Well, please have a look how a 3-way merge would look like on your machine. This is how it looks like on mine:
And now look at files with 100 characters:
Sure, you can still do it. But for sure it also is less comfortable.
Let's see how famous projects do it (code on GitHub):
Project | 95%-line length | 99%-line length | 100%-line length |
---|---|---|---|
numpy | 75 | 80 | 589 |
scipy | 76 | 83 | 5223 |
pandas | 74 | 79 | 801 |
Pillow | 73 | 80 | 185 |
sqlalchemy | 73 | 78 | 144 |
requests | 77 | 92 | 172 |
cpython | 75 | 81 | 1182 |
As you can see, all projects try to be below 79 characters per line. They only break it for tests and documentation. Not for code. While I admit there are some cases where you will get above the 79 character threshold, in most cases it just means that you should change the way you wrote your code. I've often seen it when you have many nested loops or conditions.
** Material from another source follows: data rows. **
Simulation summary

Crystal & System & Theory & Remark & Result \\
\hline
C$_{2}$H$_{2}$ on trimethylsilylated α-cristobalite SiO$_{2}$(101) (2.4 OSiMe3 and 2.4 OH per nm²) & coverage 0.61 per nm², intact & RPBE-D3//r2SCAN+rVV10 & not checked against measurements; one of several forms of this termination; at best metastable, as a reacted form is lower in r2SCAN+rVV10 & binding energy to the surface (negative if bound) -0.30 eV \\
hydrogen interstitial (H_i) in a-InGaZnO$_{4}$ quenched at a rate of 3 K/ps & charge +1, as a hydroxyl whose O is bonded to Ga at 2.04 Å, Zn at 2.16 Å, In at 2.18 Å, with the next O 1.71 Å from H & DFT (r2SCAN) & a learned potential made the glass; this method's wavenumbers just missed their lab check & harmonic wavenumber of the O–H stretching mode 3007 cm⁻¹; O–H bond distance 1.001 Å; Bader charge on H 0.61 e \\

First-principles data

PBE+D3(BJ) gives MoSi2-type Au2Al [I4/mmm] (-3% uniaxial strain along [001]) an atomic volume of 16.1 Å3/atom.

PET-OMAD-S (machine-learned potential) gives C2GeSi5 [#25] (-0.5% (001) biaxial strain) an atomic volume of 14.7 Å3/atom.

PET-MAD-S 1.6 (machine-learned potential) gives Si4TaTi2V [#25] an atomic volume of 14.5 Å3/atom.

PBEsol predicts that AsGa2N [#156] (+2.4% (0001) biaxial strain) has an atomic volume of 17.2 Å3/atom.

PET-MAD-S 1.6 (machine-learned potential) gives Al4Ge3SiY4 [#38] (+1% (001) biaxial strain) an atomic volume of 20.4 Å3/atom.

PBEsol predicts that AsNNa6 [#187] has an atomic volume of 20.8 Å3/atom.

optB88-vdW gives PtS4Ta [#10] (1.5 GPa) an atomic volume of 19.5 Å3/atom.

PBEsol predicts that Ge2Si [#156] ([11-20] axis strained uniaxially by +1%) has an atomic volume of 22.0 Å3/atom.

PBEsol gives Co5Fe6Ni [#65] (-1% (001) biaxial strain) an atomic volume of 10.9 Å3/atom.

In the lab, unstrained SiC (P63mc) shows a volume of 10.34 Å³/atom (diffraction). PBEsol predicts that 2H-SiC [P63mc] (+1.5% biaxial strain in the (0001) plane) has an atomic volume of 10.6 Å3/atom.

EAM (force field) predicts that Mo2Ta [#139] has an atomic volume of 16.3 Å3/atom.

rev-vdW-DF2 predicts that SnSeTe [R3m] has an atomic volume of 29.3 Å3/atom.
First-principles data

* W3MoS2Se6 in P3m1, trigonal: GFN1-xTB (tight binding) mean atomic volume 18 Å³/atom
* ZnSnS2 in P-6m2, hexagonal: DFT (LDA) calculated electronic band gap 0.6 eV
* rock-salt LiCl in Fm-3m, cubic, +1.5% biaxial strain in the (110) plane: GW (G₀W₀@PBEsol) calculated minimum direct band gap 8.809 eV [experimental value: unstrained LiCl (Fm-3m): band gap = 9.5 eV (approximate, exciton absorption not clearly separated, optical absorption)]
* Si5C3Ge2 in I-4m2, tetragonal: WC (remark: doubtful: the k-mesh, or the interpolation on it, may be too coarse) electronic DOS in a window of about ±0.2 eV centered on the Fermi energy 0.161 states/eV per atom
* Hf2NbTiO8 in P-42m, tetragonal: MACE-MPA-0 (machine-learned potential) mean atomic volume 11 Å³/atom
* GeSi3O8 in P-4, tetragonal: PBE0 calculated electronic band gap 7.8 eV
* ZnCo in Pm-3m, cubic: DFT-PBEsol magnetic moment 0.3 μB per atom
* CdCl2-type NiCl2 in R-3m, at 3 GPa: rev-vdW-DF2 a-axis lattice constant 3.400 Å, c-axis length 16.15 Å, mass density 3.993 g/cm³, ⟨dNN⟩ 2.360 Å, shortest interatomic distance involving Ni 2.360 Å [experimental value: NiCl2 (CdCl2 type, R-3m) at ambient pressure: a = 3.481, c = 17.3 Å (298 K); NiCl2 (R-3m) at ambient pressure: density = 3.51 g/cm³ (298 K)]
* Al4P2AsSb in Pm, monoclinic: DFT-r2SCAN (remark: doubtful) average electron effective mass 0.31 m₀
* ScNbO4 in P-4m2, at 6 GPa: PET-OMat-S (machine-learned potential) (remark: without LO-TO splitting) ω_max(Γ) 654 cm⁻¹
* ZnBi in Pbca, +1.5% biaxial strain in the (001) plane: DFT (LDA) mean atomic volume 26 Å³/atom [experimental value: unstrained ZnBi (P63mc): volume = 33.44 Å³/atom (diffraction)]
* ScAl3O6 in Cm: DFT-PBE shortest Al–neighbor distance in the first coordination shell 1.772 Å, distance from aluminum to the furthest atom in its first coordination sphere 2.160 Å
* BiVSe4 in P-6m2, hexagonal: PBE+D3(BJ) electronic DOS in a window of about ±0.2 eV centered on the Fermi energy 0.541 states/eV per atom, electron spin polarization in an energy window around EF -7.20 %, highest spin magnetic moment among all atomic sites 0.995 μ_B
* Mg3NH3 in Pm-3m: DFT-PBEsol lowest zone-center optical phonon frequency (negative if imaginary) 186.9 cm⁻¹, relative permittivity εr (electronic contribution, averaged over directions) 4.691
* InGa5N6 in P31m, trigonal, -2% biaxial strain in the (10-10) plane: DFT-PBEsol mean atomic volume 12 Å³/atom
* B3PAs2 in Imm2, +0.8% biaxial strain in the (100) plane: PBEsol+D3(BJ) calculated minimum direct band gap 1.690 eV
* Pd2Ni2GeSi3 in Pm, monoclinic: MACE-MPA-0 (machine-learned potential) (remark: without LO-TO splitting) ω_max(Γ) 356 cm⁻¹
* CdZnSSe in P3m1, trigonal, at 2 GPa: MACE-MPA-0+D3(BJ) (machine-learned potential) (remark: without LO-TO splitting) ω_max(Γ) 287 cm⁻¹
* LiBiTiSnO6 in R3, rhombohedral, +2.25% uniaxial strain along [11-20]: DFT-PBEsol average electron effective mass 2.05 m₀
* MgSc6HfO12 in C2, monoclinic, -1% biaxial strain in the (001) plane: DFT-PBE strain energy 1.705 meV atom⁻¹, average in-plane stress (σxx + σyy)/2 (tensile > 0) -1.772 GPa
* Sr2HfTiO6 in P4/m, tetragonal, -1.5% uniaxial strain along [001]: SevenNet-0 (machine-learned potential) mean atomic volume 13 Å³/atom
* Ba2N in R-3m, rhombohedral, at 0.5 GPa: revPBE electronic DOS in a window of about ±0.2 eV centered on the Fermi energy 0.608 states/eV per atom, Fermi velocity averaged over the Fermi surface 2.814 10⁵ m/s
* Al3NAsSb in P3m1, trigonal: PET-OMat-S (machine-learned potential) (remark: without LO-TO splitting) ω_max(Γ) 649 cm⁻¹
* Ru2PtNiSi4 in Pm, monoclinic: SevenNet-0 (machine-learned potential) (remark: without LO-TO splitting) ω_max(Γ) 357 cm⁻¹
W4MoSi [P4/nmm] by DFT-r2SCAN => mean atomic volume 15.2 Å³/atom
barium zinc tin selenide BaZnSnSe₄ [I222, No. 23] by DFT-r2SCAN => mean atomic volume 30.5 Å³/atom
ScFe2Ge [P63/mmc] by DFT-PBEsol => mean atomic volume 14.9 Å³/atom
ordered CrAs₀.₅P₀.₅ [Pmmn, No. 59] by DFT-r2SCAN => mean atomic volume 15.6 Å³/atom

Simulation summary

| crystal | symmetry | method | result |
|---|---|---|---|
| Hg3AsSeI | P3 | r²SCAN+rVV10 | heat of formation -0.18 eV/atom |
| Ca3FeRhO6 | R-3c | DFT-r2SCAN | largest local moment 3.84 Bohr magnetons; saturation magnetisation μ_0M_s 0.00 T; energy gain of the FM state over the most stable alternative spin configuration -2 meV per magnetic atom |
| CrSCl | Pbcm | r²SCAN+rVV10 | ρ_calc 3.44 g/cm3; cohesive energy 3.93 eV/atom |
| SrMn2P2 | P-3m1 | r²SCAN+rVV10 | magnetization M 0.00 Bohr magnetons per atom |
Simulation summary

compound & case & theory & remark & (0/−1) acceptor level below the conduction band [eV] & (0/−2) transition level above the valence band [eV] & (0/−1) acceptor level above the valence band [eV] & (−1/−2) double acceptor level below the conduction band [eV] & (−1/−2) double acceptor level above the valence band [eV] \\
\hline
interstitial O in a-InGaZnO$_4$ at a reduced density of 4.75 g/cm³ & site-averaged & HSE06 (relaxed in HSE06) & a learned potential made the glass; not checked against measurements, and a related check on crystals missed & 0.78 & 1.50 & 1.90 & 1.45 & 1.22 \\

Another argument against longer line lengths is readability. Long lines are just harder to read. Newspapers could also have way longer lines and less columns. But they don't do that. Websites also make columns. Let's look at the number of characters in a line for a couple:
Website | Category | Characters |
---|---|---|
Focus.de | News | 70 |
washingtonpost.com | News | 99 |
Sueddeutsche.de | News | 68 |
Medium.com | Blog posts | 73 |